The jury president for the 54th International Antalya Film Festival, which will be held from Oct. 21-27 this year and whose artistic director is Mike Downey, has been announced.
According to Downey, Palestinian director Elia Suleiman, who is one of the world's most famous directors and who has won awards at many European festivals, is the jury president for the 54th International Antalya Film Festival this year. He is an accomplished director who has been on the jury of many festivals, including Cannes.
Having made great dramas, Suleiman expresses the futility of wars and unresponsiveness of people with a poetic language and has a unique style that blends comedy and tragedy. Suleiman is also known for his academic and social responsibility projects along with his productions.

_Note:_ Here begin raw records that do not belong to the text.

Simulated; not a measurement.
{"formula": "Mg3MnCl8", "space_group": "R-3m", "property": "electric field gradients and quadrupole couplings", "method": {"name": "r²SCAN+U+rVV10 (U = 1.7 eV on Mn)", "program": "dft", "known_error": "In our tests on 74 crystals, none a known magnet or with a U, 83 quadrupole couplings lay typically 10% from the measured ones, but small ones can be far off, and in four salts with nearly degenerate d orbitals Fe's Mössbauer splittings were mostly 1.6 to 3 times too large."}, "notes": ["The gradients are for atoms at rest. Vzz is the tensor's principal value of largest size. A coupling is the size of eQVzz/h, for the isotope's tabulated quadrupole moment Q (Stone, IAEA, INDC(NDS)-0833, 2021). A site's number counts its element's sites in the structure's order.", "The gradients are those of the magnetic state, whose order, uneven filling of the orbitals or slight distortion can give a site a gradient or an asymmetry that the structure's symmetry forbids. Where it makes a site's atoms differ, the largest is given. An NQR line leaves out the hyperfine field of that order, which would split it.", "The remaining notes are on the crystal's structure and ground state.", "In our tests on five chlorides and bromides, the gap in r²SCAN with a U was up to 1.5 eV too narrow.", "r²SCAN+U+rVV10 can choose the wrong magnetic order, or give one to a crystal that really has none."], "structure": {"cell": {"a": 7.281, "c": 17.5}, "sites": [["Mg", "9d", 0.5, 0, 0.5], ["Mn", "3b", 0, 0, 0.5], ["Cl", "6c", 0, 0, 0.2448], ["Cl", "18h", 0.1645, 0.8355, 0.088]], "relaxed_in": "r²SCAN+U+rVV10 (U = 1.7 eV on Mn)", "starting_structure": "a calculated one from the Alexandria database"}, "values": {"sites": {"Mg": {"Vzz_1e21_V_per_m2": 0.25, "asymmetry": 0.25, "isotope": "25Mg", "quadrupole_coupling_size_MHz": 1.19, "highest_NQR_line_MHz": 0.353}, "Mn": {"Vzz_1e21_V_per_m2": 0.93, "asymmetry": 0.01, "isotope": "55Mn", "quadrupole_coupling_size_MHz": 7.45, "highest_NQR_line_MHz": 2.23}, "Cl1": {"Vzz_1e21_V_per_m2": -2.47, "asymmetry": 0.0, "Vzz_axis": "along c", "isotope": "35Cl", "quadrupole_coupling_size_MHz": 4.87, "highest_NQR_line_MHz": 2.44}, "Cl2": {"Vzz_1e21_V_per_m2": -2.28, "asymmetry": 0.25, "Vzz_axis": "at 52° to its shortest bond (to Mg)", "isotope": "35Cl", "quadrupole_coupling_size_MHz": 4.51, "highest_NQR_line_MHz": 2.28}}}, "ground_state": {"method": "r²SCAN+U+rVV10", "program": "dft", "energy_above_hull_meV_per_atom": 1, "magnetic_order": "antiferromagnetic"}, "notes_on_the_results": {"notes": ["By Löwdin's projections, Cl1's p orbital along the axis of Vzz holds 1.93 electrons, and the two across it 1.90 each on average; Cl2's p orbital along the axis of Vzz holds 1.92 electrons, and the two across it 1.89 each on average. These counts move charge from anions to cations, so they compare only between sites with like neighbours, and to about 0.03 electron. In our tests an imbalance of under 0.2 electron followed the gradient poorly.", "The remaining notes are on the crystal's structure and ground state.", "The crystal's relaxation began in space group C2/m with 12 atoms in the primitive cell, and ended within 0.03 Å of the higher symmetry of space group R-3m.", "The spins lie 7.2 Å or more apart and hardly couple, so they would be paramagnetic at all but the lowest temperatures."]}, "run_times": {"this_property": ["r²SCAN+U+rVV10 single point with electric field gradients (24 atoms, 72 k-points, spin-polarised): 15 s on 16 vCPUs (AMD EPYC).", "r²SCAN+U+rVV10 single point (24 atoms, 72 k-points, spin-polarised): 46 s on 16 vCPUs (Intel Xeon).", "Together these used 16 vCPU-minutes."]}}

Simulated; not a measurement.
{"formula": "Rb3IrH6", "space_group": "Fm-3m", "property": "refractive index and optical absorption", "method": {"name": "r²SCAN by independent particles, moved to HSE06's gap, without excitons, local fields, phonons or spin–orbit coupling", "program": "dft", "known_error": "In our tests on 54 crystals with direct gaps over 1.2 eV, it missed the refractive index measured below the gap by 3% on average, while Abbe numbers were about a quarter too high, and absorption near the edge was often only half the measured."}, "notes": ["If p, d or f levels of Ir form a band edge, spin–orbit coupling mixes them, which can brighten a weak or forbidden transition, though not one that parity forbids.", "If this gap lies between the filled and the empty d levels of Ir, excitations within that shell can absorb light far below it.", "The onsets share the error of HSE06's gap. In our tests on nine compounds of Pd, Pt or Ir without moments, none an oxide, fluoride or chloride, HSE06 missed the measured gap by 0.3 eV on average, either way.", "The remaining notes are on the crystal's structure and ground state.", "The gap in r²SCAN is typically 20 to 30% too narrow, by our tests.", "With spin–orbit coupling a gap in r²SCAN is usually too narrow, so it needn't be nearer the real one than the gap without."], "caution": "Some of these results are doubtful; see the notes after them.", "structure": {"cell": {"a": 8.681}, "sites": [["Rb", "4a", 0, 0, 0], ["Rb", "8c", 0.25, 0.25, 0.25], ["Ir", "4b", 0.5, 0.5, 0.5], ["H", "24e", 0.3071, 0, 0]], "relaxed_in": "r²SCAN", "starting_structure": "a calculated one from the Alexandria database"}, "values": {"refractive_index_at_long_wavelengths": 1.81, "electronic_permittivity": 3.27, "refractive_index_at_589_nm": 1.85, "abbe_number": 29, "onset_of_direct_absorption_at_1_per_μm_eV": 5.18, "onset_above_band_gap_eV": 0.67, "onset_of_direct_absorption_at_10_per_μm_eV": 5.68, "direct_absorption_at_589_nm_per_μm": 0, "efficiency_of_an_ideal_solar_cell_0.5_μm_thick_by_direct_absorption_percent": 0.0}, "ground_state": {"method": "r²SCAN", "program": "dft", "energy_above_hull_meV_per_atom": 0, "magnetic_order": "none"}, "notes_on_the_results": {"notes": ["Every transition is moved up by 0.93 eV, which makes the least direct gap 4.52 eV, as in HSE06. That is also its band gap.", "The transition across r²SCAN's least direct gap, at X, is forbidden or nearly so: its Kane energy 2|p|²/m is under 0.01 eV. The first transition at that point whose mean Kane energy is 1 eV or more lies 1.01 eV higher.", "Direct absorption that is under 1 per μm, but can still matter in a thick piece, begins at the least direct gap of 4.52 eV.", "Up to 12 eV, the mean ε₂, smoothed by 0.1 eV, has peaks of 7.9 at 6.5 eV, 5.7 at 7.6 eV, 2.4 at 10.0 eV and 1.9 at 11.3 eV.", "Spin–orbit coupling, which is left out, narrows the least direct gap by 0.36 eV, and may move the onsets by as much."]}, "run_times": {"this_property": ["HSE06 single point with band energies (10 atoms, 3×3×3 k-mesh, bands at 4 k-points): 7 s on 16 vCPUs (Intel Xeon).", "r²SCAN single point with independent-particle optics (10 atoms, 5×5×5 k-mesh, 64 bands, k·p interpolation between the k-points): 9 s on 4 vCPUs (AMD EPYC).", "r²SCAN single point with independent-particle optics (10 atoms, 5×5×5 k-mesh, 1 k-point for the optics, 25 empty bands): 3 s on 4 vCPUs (AMD EPYC).", "Together these used 2.7 vCPU-minutes."]}}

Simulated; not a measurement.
{"formula": "SrCu2SiS4", "space_group": "I-42m", "property": "band gap", "method": {"name": "HSE06, without phonons or spin–orbit coupling, but for the values that name the coupling", "program": "dft", "known_error": "In our tests on 80 compounds of Cu or Ag, HSE06 missed the measured gap by 0.35 eV on average, and was usually too narrow."}, "notes": ["Coordinates of k are in the reciprocal axes of the conventional cell."], "structure": {"cell": {"a": 6.21, "c": 8.189}, "sites": [["Sr", "2a", 0, 0, 0], ["Cu", "4d", 0, 0.5, 0.25], ["Si", "2b", 0, 0, 0.5], ["S", "8i", 0.1953, 0.1953, 0.3467]], "relaxed_in": "r²SCAN", "starting_structure": "a calculated one from the Alexandria database"}, "values": {"band_gap_eV": 2.54, "gap_type": "direct", "valence_top_at": "zone-boundary point k = (0, 0, 1)", "conduction_bottom_at": "zone-boundary point k = (0, 0, 1)", "least_direct_gap_eV": 2.54, "band_gap_with_spin_orbit_eV": 2.54}, "measured": ["Measured on Cu2SrSiS4 (trigonal): band gap 3.04 eV.", "Measured on Cu2SrSiS4 (trigonal): band gap 3.4 eV.", "Measured on SrCu2SiS4 (P3121): band gap 3.04 eV (powder, 295 K, diffuse reflectance).", "Measured on Cu2SrSiS4 (P31): smallest direct gap 3.4 eV (powder, diffuse reflectance)."], "ground_state": {"method": "r²SCAN", "program": "dft", "energy_above_hull_meV_per_atom": 31, "band_gap_eV": 1.72, "magnetic_order": "none"}, "notes_on_the_results": {"notes": ["Spin–orbit coupling doesn't change the gap in r²SCAN on this structure, and so is taken not to change HSE06's."]}, "run_times": {"this_property": ["HSE06 single point with band energies (8 atoms, 75 k-points, bands at 5 k-points): 25 s on 16 vCPUs (AMD EPYC).", "r²SCAN+SOC single point with band energies (8 atoms, 75 k-points, with a search for the band edges over many further k-points): 21 s on 16 vCPUs (AMD EPYC).", "Together these used 12 vCPU-minutes.", "Of these, the runs added for a study of the band edges with spin–orbit coupling (methods run: r²SCAN+SOC) used 5.6 vCPU-minutes.", "A calculation may also rest on runs that weren't added for it."]}}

Because of this, he granted the award for intercultural dialog at Taormina Film Festival in Italy in 2011.
Elia Suleiman has been on the jury of several film festivals besides Cannes Film Festival, in which he was a jury member in 2006. He was jury president for the New Horizons Competitions, Abu Dhabi Film Festival in 2010, Deauville Asian Film Festival in 2012 and Rotterdam Film Festival in 2014.
Being honored in anthologies at the New York Museum of Modern Art, Istanbul Film Festival and Lisbon and Estoril Film Festivals, Sulieman was the recipient of a Rockefeller Award in 1992 and Prince Claus Award in 2008. He was named film-maker of the year in the Middle East by Variety Magazine and he won the Black Pearl Award for his film "The Time That Remains" at the Abu Dhabi Film Festival in 2009.
Films and Awards
Elia Suleiman was born in Nazareth in 1960. Living in New York between 1981 and 1993, Suleiman shot his first two short films "Introduction to the End of an Argument" and "Homage by Assasination." The European Commission entrusted him to open the Film and Media Department at Birzeit University in the West Bank in 1994.
"Chronicle of a Disappearance," the first feature film of Suleiman, won the Best First Film Award in 1996. In 2002, he was the recipient of the FIPRESCI International Film Critics Award along with the Jury Award in Cannes Film Festival and the Best Foreign Film Award at the European Film Awards held in Rome with "Divine Intervention." He was one of the 35 directors that contributed the collective film "To Each His Own Cinema," which was made for the 60th anniversary of the Cannes Film Festival in 2007. His last feature film "The Time That Remains" was in the competition at Cannes Film Festival in 2009. In 2012, he completed the short film titled "Diary of a Beginner," which was chosen in the Un Certain Regard program in Cannes and which is a part of "7 Days in Havana," the feature collective film.